The mural designs, first unveiled at the county's 210th birthday party March 26, depict two sides of Cambria County.
"My idea was not to do a collage, where everything is mixed together, and there's a weird hierarchy that never really is easy to explain to people," said artist and Loretto native Ron Donoughe, who was commissioned for the work.
"My idea was to do two simple, beautiful paintings that represent the two major areas - of northern Cambria County, farming, and southern Cambria County, the industrial Johnstown," he said. "The idea was that it would be a good contrast to the two most important functions in the county."
In a few months, the entrance to the courthouse will feature two large 18-by-8-foot murals: one depicting Franklin steel mills in Johnstown, adapted from a photo taken in the 1970s, and the other a field outside Loretto in autumn and "a scene I've painted many times over the years," Donoughe said.
Underneath will be 18 smaller panels, nine 18-by-24 inch paintings on each side, to accompany the large murals.
Cambria County Historical Society President Dave Huber said he worked with Donoughe, who maintains a family home in Cambria County but works mainly in Pittsburgh, to narrow down how they would depict hundreds of years of county history in 18 paintings.
"You can't pick out 18 scenes to fully display Cambria County history," Huber said, so the two decided on ways to represent entire periods.
For example, Huber said, one of the smaller panels featuring the Kittanning Trail, which will hang underneath the Loretto farm scene, represents hundreds of years of history before Cambria County's creation.
The trail was one of the county's major pathways, and served as a prime hunting and trapping spot for the state's earliest settlers.
Other features will include McGuire's Settlement at Prince Gallitzin, Johnstown's founder Joseph Johns and the Allegheny Portage Railroad, along with the Cambria Iron Works and its Kelly Converter - used to remove iron ore impurities to make steel -a scene representing the Underground Railroad and the county seal.
On the urban side, pictures will include the Mountain House in Cresson, the aftermath of the 1889 flood, a boat sailing on Lake Conemaugh, as well as the Schwab Estate in Loretto, a coal tipple and the Sunnehanna Country Club.
Huber said an accompanying pamphlet will be available once the project is completed to help explain the paintings' significance.
On Thursday, Cambria County commissioners approved a $38,000 contract with Donoughe to complete the work, which President Judge Timothy Creany said would cost a total of $45,000 including supplies and other preparations at the courthouse, such as drywall
work to prevent water damage.
When the paintings go up, they're "going to stay there," Creany said.
Creany said the funding comes from courthouse renovation funds and not taxpayer dollars.

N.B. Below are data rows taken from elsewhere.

Machine-learning estimates for known or invented materials

When B6Ru6OsGa (C2/m) is calculated with ML-r2SCAN meta-GGA, the formation energy is -0.28 eV per atom.
We ran ML-r2SCAN meta-GGA on Rh3Mg on SiO2 (remark: a learned potential made the glass) and found that its unrelaxed work of separation is 1.26 J/m².
When MoOBr4 (I4) is calculated with ML-r2SCAN and r2SCAN+rVV10, the static dielectric constant is 9.0.
When the (0001) face of TaNi2Ag (P6/mmm) is calculated with ML-r2SCAN meta-GGA, the adsorption energy of O by r2SCAN is 0.92 eV.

melt-quenched amorphous Si$_{0.66}$Al$_{0.2}$Sc$_{0.14}$O$_{1.7}$N$_{0.09}$ / an ML model of a learned potential / density: 2.52 g cm⁻³
melt-quenched amorphous Al$_2$O$_3$–Sc$_2$O$_3$–SiO$_2$–Ta$_2$O$_5$ (43.2 mol% Al$_2$O$_3$, 29.7 mol% Sc$_2$O$_3$, 19.8 mol% SiO$_2$, 7.2 mol% Ta$_2$O$_5$) / an ML model of a learned potential / density: 3.70 g cm⁻³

Prison labor also will be used to move the project along, and work also will be taking place on weekends as well, he added.
Officials haven't put a strict timeline on Donoughe's work, since his en plein aire style, meaning "in the open air" in French, has him making several on-site visits to paint the scenes as they appear in front of him.
Donoughe said officials told him the murals will make the county courthouse unique and said he considers the work a "throwback to the times when" art
often was used in public spaces.
"It's really just an honor for me, to have grown up in the county and to have been selected to do this," he said.